Scraping 101

Summary

This is a multipart post on how to scrape gu.se for fun and for profit using python. There are no other prerequisites than:

  • A small amount of patience
  • Some rudimentary idea of programming

Ok, well access to a computer of some sort is also necessary.

The beginning

Unfortunately first things first, before we collect the data we will need to collect the necessary tools to do so.

Installing Python

We need to install the python interpreter (the program that can read python code and do stuff). This can be done in many ways in fact, there are many python versions and distributions and of course there are many different operating systems to install python on. For simplicity I will just choose the official python.org distribution and I will guide you through on how to install it on Windows 10. Head off to python.org And download the latest version.

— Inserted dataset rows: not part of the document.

{"compound": "NpHO", "space_group": "R-3m, #166", "method": "r²SCAN shifted to the HSE06 gap", "RI at 589 nm (polarization ⊥ c)": 3.72, "refractive index along the c axis at 589 nm": 4.02}
{"compound": "AgGeBO4", "space_group": "I-4, #82", "method": "r²SCAN shifted to the HSE06 gap", "RI at 589 nm (polarization ⊥ c)": 1.80, "refractive index along the c axis at 589 nm": 1.77}
{"compound": "SrMnOSe", "space_group": "P21/m, #11", "method": "r²SCAN shifted to the HSE06 gap", "refractive index at 589 nm in a direction 56° from the a axis": 2.15, "refractive index at 589 nm at 27° to the c axis": 2.24, "refractive index along the b axis at 589 nm": 2.29}
{"compound": "AgMnPaS4", "space_group": "Imma, #74", "method": "r²SCAN shifted to the HSE06 gap", "real part of the refractive index for E ∥ a at 589 nm": 3.12, "refractive index along the b axis at 589 nm": 3.26, "refractive index along the c axis at 589 nm": 3.46}
{"compound": "Y2CrS4", "space_group": "Pca21, #29", "method": "r²SCAN shifted to the HSE06 gap", "real part of the refractive index for E ∥ a at 589 nm": 3.72, "refractive index along the b axis at 589 nm": 2.56, "refractive index along the c axis at 589 nm": 2.82}
{"compound": "BaUO4 (barium monouranate)", "space_group": "Pbcm, #57", "method": "r²SCAN shifted to the HSE06 gap", "real part of the refractive index for E ∥ a at 589 nm": 2.09, "refractive index along the b axis at 589 nm": 2.05, "refractive index along the c axis at 589 nm": 2.06}
{"compound": "CdGa2I6", "space_group": "R3, #146", "method": "r²SCAN+rVV10 shifted to the HSE06 gap", "RI at 589 nm (polarization ⊥ c)": 2.44, "refractive index along the c axis at 589 nm": 2.34}
{"compound": "CaAg5SbO6", "space_group": "P-31c", "method": "r²SCAN shifted to the HSE06 gap", "RI at 589 nm (polarization ⊥ c)": 2.60, "refractive index along the c axis at 589 nm": 2.54}
{"compound": "Cs2KGa9", "space_group": "I-4m2", "method": "r²SCAN shifted to the HSE06 gap", "RI at 589 nm (polarization ⊥ c)": 4.52, "refractive index along the c axis at 589 nm": 5.87}
{"compound": "Li3V2O2(PO4)2", "space_group": "P-1", "method": "r²SCAN+U shifted to the HSE06 gap", "refractive index at 589 nm in a direction 22° from the b axis": 1.81, "refractive index at 589 nm in a direction 25° from the a axis": 1.85, "refractive index at 589 nm at 6° to the c axis": 3.00}
{"compound": "K2BiUO6", "space_group": "P4/m, #83", "method": "r²SCAN shifted to the HSE06 gap", "RI at 589 nm (polarization ⊥ c)": 2.33, "refractive index along the c axis at 589 nm": 2.37}
{"compound": "MgNiO2", "space_group": "P4/mmm, #123", "method": "r²SCAN+U shifted to the HSE06 gap", "RI at 589 nm (polarization ⊥ c)": 2.00, "refractive index along the c axis at 589 nm": 2.01}
{"compound": "BaReH9 (barium rhenium hydride)", "space_group": "Cmcm, #63", "method": "r²SCAN shifted to the HSE06 gap", "real part of the refractive index for E ∥ a at 589 nm": 1.94, "refractive index along the b axis at 589 nm": 1.95, "refractive index along the c axis at 589 nm": 1.98}
{"compound": "K3Mg2SnCl9", "space_group": "P-3m1, #164", "method": "r²SCAN+rVV10 shifted to the HSE06 gap", "RI at 589 nm (polarization ⊥ c)": 1.79, "refractive index along the c axis at 589 nm": 1.82}
{"compound": "KCe2PaO6(O2)", "space_group": "P2/m, #10", "method": "r²SCAN shifted to the HSE06 gap", "refractive index at 589 nm at 15° to the c axis": 2.21, "refractive index along the b axis at 589 nm": 2.28, "refractive index at 589 nm in a direction 17° from the a axis": 2.30}
{"compound": "Li4SnSe4", "space_group": "Pnma, #62", "method": "r²SCAN shifted to the HSE06 gap", "real part of the refractive index for E ∥ a at 589 nm": 2.31, "refractive index along the b axis at 589 nm": 2.41, "refractive index along the c axis at 589 nm": 2.48}
{"compound": "RbSb(PO4)2", "space_group": "P-3, #147", "method": "r²SCAN shifted to the HSE06 gap", "RI at 589 nm (polarization ⊥ c)": 1.61, "refractive index along the c axis at 589 nm": 1.66}
{"compound": "Cs4PCl", "space_group": "R-3m, #166", "method": "r²SCAN+rVV10 shifted to the HSE06 gap", "RI at 589 nm (polarization ⊥ c)": 1.35, "refractive index along the c axis at 589 nm": 1.84}
{"compound": "MgAm2VO6", "space_group": "C2/m", "method": "r²SCAN+U shifted to the HSE06 gap", "refractive index n for 589 nm light polarised almost normal to the a–b plane": 2.55, "refractive index along the b axis at 589 nm": 2.70, "refractive index at 589 nm in a direction 8° from the a axis": 2.94}
{"compound": "HgScCl3", "space_group": "R-3", "method": "r²SCAN+rVV10 shifted to the HSE06 gap", "RI at 589 nm (polarization ⊥ c)": 2.11, "refractive index along the c axis at 589 nm": 2.05}
{"compound": "RbCoRuCl6", "space_group": "C2, #5", "method": "r²SCAN+U+rVV10 shifted to the HSE06 gap", "refractive index at 589 nm at 11° to the c axis": 1.84, "refractive index at 589 nm in a direction 11° from the a axis": 1.94, "refractive index along the b axis at 589 nm": 1.98}
{"compound": "Ba7H12At2", "space_group": "P-6, #174", "method": "r²SCAN shifted to the HSE06 gap + spin-orbit coupling", "RI at 589 nm (polarization ⊥ c)": 2.15, "refractive index along the c axis at 589 nm": 2.13}
{"compound": "NOF", "space_group": "P212121", "method": "r²SCAN+rVV10 shifted to the HSE06 gap", "real part of the refractive index for E ∥ a at 589 nm": 1.67, "refractive index along the b axis at 589 nm": 1.76, "refractive index along the c axis at 589 nm": 1.47}
{"compound": "gamma-diantimony trioxide", "method": "r²SCAN shifted to the HSE06 gap", "real part of the refractive index for E ∥ a at 589 nm": 2.24, "refractive index along the b axis at 589 nm": 2.23, "refractive index along the c axis at 589 nm": 2.21, "observed": "Sb2O3 (phase not stated): refractive index = 2.087; Sb2O3 (senarmontite): refractive index = 2.087 (at 589 nm, natural mineral)"}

Well, if you are too lazy (and running a recent Windows or macOs) you can just download the installers for 3.7.1 from this list:

So, just go on installing the thing, tick the box “Add Python 3.7 to PATH” as shown below when installing on Windows.

Then click “Install now” and just agree to all the questions asked.

Just one more thing

Now that the python interpreter is installed, and we are ready to go! Almost, we just need one more thing, the thing to write the code with. So there are many editors, you can use almost anything, well at least anything that does not introduce weird symbols. A lot of text editors that are not meant for programming can do just that, write unwanted symbols and also not use the correct binary encoding of your program text. Just go to https://code.visualstudio.com/ and download Visual Studio Code for your platform.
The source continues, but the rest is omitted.